I’ve been rolling around the lack of good content thing with folks, and it’s clear, minus a new BKV book, nothing is really driving people into stores with urgency. I don’t want to use the “cable tv killed reading” argument, but I do think the sheer massive amount of content (much of its based on comics) coming from all those streaming giants and mini giants is mesmerizing a lot of people these days. TV is all anyone can talk about.

§ And while we’re on the “Hm” topic, ICv2 reported on IDW’s owner lending the company $28 million to make up for some shortfalls. IDW has long had a lot of self-financing but budget shortfalls are not good.

§ Finally something pretty horrible. At last weekend’s Anime Los Angeles show, attendees were allarmed when an alleged stalker set seven cars on fire in the hotel parking lot.

A suspected arson attack, allegedly carried out by an “obsessed stalker”, has torched seven cars in the parking lot of a hotel where Anime Los Angeles attendees have been staying over the weekend.

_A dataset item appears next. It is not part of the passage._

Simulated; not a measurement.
{"formula": "RbGaS2", "space_group": "C2/c", "property": "lattice thermal conductivity", "of": {"temperature_K": 600}, "method": {"name": "the phonons' Boltzmann equation with three-phonon, four-phonon and isotope scattering, and wave-like tunnelling between branches, on forces from r²SCAN+rVV10", "program": "The DFT code, phono3py 4.13 and FourPhonon 1.3, with our own scripts for the force constants", "known_error": "In our tests near 300 K, some in PBEsol, crystals that were too anharmonic for this method or had imaginary modes came out at 0.3 to 4 times the measured value."}, "notes": ["An element's sites are numbered in the order in which the structure lists them.", "Wavevectors q are in the reciprocal axes of the conventional cell.", "The remaining notes are on the crystal's structure and ground state.", "The gap in r²SCAN+rVV10 is typically 20 to 30% too narrow, by our tests."], "caution": "Some of these results are doubtful; see the notes after them.", "values": {"conductivity_W_per_m_K": null}, "structure": {"cell": {"a": 10.458, "b": 10.457, "c": 15.39, "beta": 99.79}, "sites": [["Rb", "8f", 0.0366, 0.1872, 0.394], ["Rb", "8f", 0.2142, 0.4381, 0.106], ["Ga", "8f", 0.1029, 0.1891, 0.6673], ["Ga", "8f", 0.1441, 0.436, 0.833], ["S", "4e", 0, 0.4325, 0.25], ["S", "4e", 0, 0.9425, 0.25], ["S", "8f", 0.0433, 0.3126, 0.9248], ["S", "8f", 0.2072, 0.0628, 0.5785], ["S", "8f", 0.2449, 0.1876, 0.2496]], "relaxed_in": "r²SCAN+rVV10", "starting_structure": "a measured one from the Crystallography Open Database"}, "ground_state": {"method": "r²SCAN+rVV10", "program": "dft", "energy_above_hull_meV_per_atom": 0, "magnetic_order": "none"}, "notes_on_the_results": {"notes": ["The conductivity isn't settled, since at 600 K the calculated widths of its phonons are on average 8.3% of their frequencies, and we trust this perturbation theory only up to 8%. Without four-phonon scattering, whose calculated rates are unsure once they are so high, the mean width would be 5.3%. The fitted force constants give no imaginary phonon.", "The solution itself came to 0.65 W/(m K), as a mean over directions. That and the figures below may be far off, and count as no values. In our tests, crystals that were too anharmonic mostly came out at 0.4 to 0.9 times their measured conductivities, but CuI at 4 times. The force constants were fitted to the forces in 70 randomly displaced supercells, with Born charges found by perturbation theory with r²SCAN.", "By direction, the solution came to 0.78 W/(m K) along a, 0.73 along b and 0.44 along c, and its principal values are 0.43, 0.73 and 0.78. The lowest lies 1° from the normal to a and b.", "The heat capacity is 1.56 MJ/(m³ K). In displacements as large as classical thermal motion's, the cubic forces are 27% of the harmonic ones. The strongest bonds set that figure, which says little of a loosely held atom. Over all the modes, most of which carry little heat, the phonons' widths are on average 8.3% of their frequencies, and would be 5.3% without four-phonon scattering. Four-phonon collisions make 22% of the scattering of those that carry the heat.", "Half of the heat is carried by phonons below 30 cm⁻¹, and nine tenths below 148, in a spectrum that reaches 397 and whose widest gap runs from 217 to 297. Half is carried by free paths of over 13 nm, in modes that hold 0.43% of the heat capacity. Half is carried by phonons that are faster than 2.0 km/s, and half by those that live longer than 6.0 ps. These medians follow whichever modes still carry the heat, so more scattering can raise them.", "By frequency, in steps of 50 cm⁻¹ from zero, the shares of the heat are 77, 9, 4, 4, 0, 0 and 4%, with 2% above 350. By branch, counted from the lowest at each wavevector, the first 6 carry 25, 27, 18, 4, 3 and 0%, and the other 90 together 23%.", "These are the 8 modes with the largest shares of the heat on this mesh of 150 wavevectors, each with its number of equivalent wavevectors, its frequency, speed and lifetime, and their joint share: branch 3 at q = (1/5, 0, 0), ×2, 25 cm⁻¹, 3.7 km/s, 12 ps, 4.5%; branch 3 at q = (0, 1/5, 0), ×2, 25 cm⁻¹, 3.7 km/s, 9.7 ps, 3.7%; branch 3 at q = (0, 0, 1/3), ×2, 30 cm⁻¹, 3.8 km/s, 7.2 ps, 3.6%; branch 2 at q = (0, 1/5, 1/3), ×4, 24 cm⁻¹, 2.5 km/s, 9.2 ps, 3.1%; branch 2 at q = (1/5, 0, 0), ×2, 19 cm⁻¹, 2.8 km/s, 13 ps, 2.9%; branch 1 at q = (0, 1/5, 1/3), ×4, 20 cm⁻¹, 2.1 km/s, 12 ps, 2.8%; branch 2 at q = (0, 0, 1/3), ×2, 15 cm⁻¹, 1.6 km/s, 29 ps, 2.6%; branch 2 at q = (1/5, 0, −1/3), ×2, 24 cm⁻¹, 2.7 km/s, 12 ps, 2.6%. The modes nearest Γ also stand for the longer waves that the mesh misses, so their shares, and those of the lowest frequencies, depend on the mesh. The four-phonon rates are sampled at random, so the lifetime and share of a mode that is scattered mostly that way can be far off.", "It would be 23% higher without four-phonon scattering, the same with one isotope of each element, and the same by relaxation times. Tunnelling between modes gives 36% of it, or 0.23 W/(m K), which is left out of the shares of the heat above. Our own correction for the longest sound waves, which phono3py's mesh samples poorly, gives 13% of the conductivity. In grains of 100 nm, whose walls scatter every phonon, it is 0.58 W/(m K), or 89% as much. That includes 0.24 W/(m K) of tunnelling, which was calculated again with the walls' scattering added to the modes' widths. Of the heat in those grains, tunnelling aside, half is carried below 32 cm⁻¹ and nine tenths below 176, and the lowest three branches carry 65%. With tunnelling, the conductivity within such a grain is 0.70 W/(m K) along a, 0.67 along b and 0.38 along c. Tunnelling isn't calculated again for the mean values without four-phonon scattering and with one isotope of each element, but is held at 0.23 W/(m K).", "By the fitted force constants, the lowest optical mode at Γ is 37 cm⁻¹, moving the atoms mostly along b, with 37% of its kinetic energy on Rb (19% on Rb1 and 18% on Rb2), 33% on Ga (17% on Ga2 and 17% on Ga1) and 30% on S; and the lowest mode of the waves that double the cell, at q = (0, 0, 1/2), is 18 cm⁻¹, with 38% of its kinetic energy on Rb (20% on Rb2 and 19% on Rb1), 32% on Ga (16% on Ga2 and 16% on Ga1) and 29% on S. Under 40 cm⁻¹ the fit can be off by tens of cm⁻¹, and can hide a weak instability. A mode can be low because its atoms are heavy, so these shares needn't show which atom is held most loosely.", "At 600 K its phonons are strongly damped. Heat then also shifts their frequencies, which is left out, and can change the value by a third or more.", "A separate calculation of its harmonic spectrum, by frozen waves, found no imaginary mode at its own wavevectors.", "The remaining notes are on the crystal's structure and ground state.", "Learned potentials relaxed some other structures of this formula and put them higher, and DFT didn't calculate them, so one may still be lower."]}, "run_times": {"this_property": ["Drawing of randomly displaced supercells: 4 s on 4 vCPUs (AMD EPYC).", "r²SCAN+rVV10 single point, 74 runs: from 8 s (96 atoms, 2 k-points) to 2.0 min (160 atoms, 2×2×2 k-mesh) on 16 vCPUs, summing to 40 min.", "r²SCAN DFPT permittivity and Born charges with their ground state (32 atoms, 16 k-points, further k-points of its own for the field's response): 64 s on 16 vCPUs (Intel Xeon).", "phono3py and FourPhonon, phonon Boltzmann transport with three-phonon scattering and randomly sampled four-phonon processes, after a fit of force constants to given forces (32 atoms, 150 three-phonon q-points): 11 min on 16 vCPUs (AMD EPYC).", "Together these used 14 vCPU-hours."]}}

The incident took place early on Sunday morning, just before 2am. The night manager of the Azure Hotel & Suites in Ontario, California told ABC News that surveillance footage “showed a man walk up to the main vehicle, pour two cans of gasoline all over it and then [flick] a match on it”.   That car belonged to cosplayer Julia Moreno Jenkins, who says her vehicle was “targeted and set on fire by an obsessed stalker”. Once it was in flames, the fire then spread to nearby cars. As a precaution, the hotel was evacuated.

 

 

1 COMMENT

  1. “The image sparked an outcry from booksellers on social media, who said it confirmed their widely held suspicion that large retailers violate strict-on-sale dates because publishers do not hold them to the same standards for breaking the terms of their sales contracts.”

    I’m shocked this is just a new thing for indie booksellers now. I worked at an music/DVD retailer for years and it happened with big boxes all the time that they would break street date. There was reporting number to call and everything, and whenever it happened, we almost immediately were able to sell the thing that broke street date. The punishment was supposed to be that big box branch not getting their new releases before new release day, but that never happened from what I saw.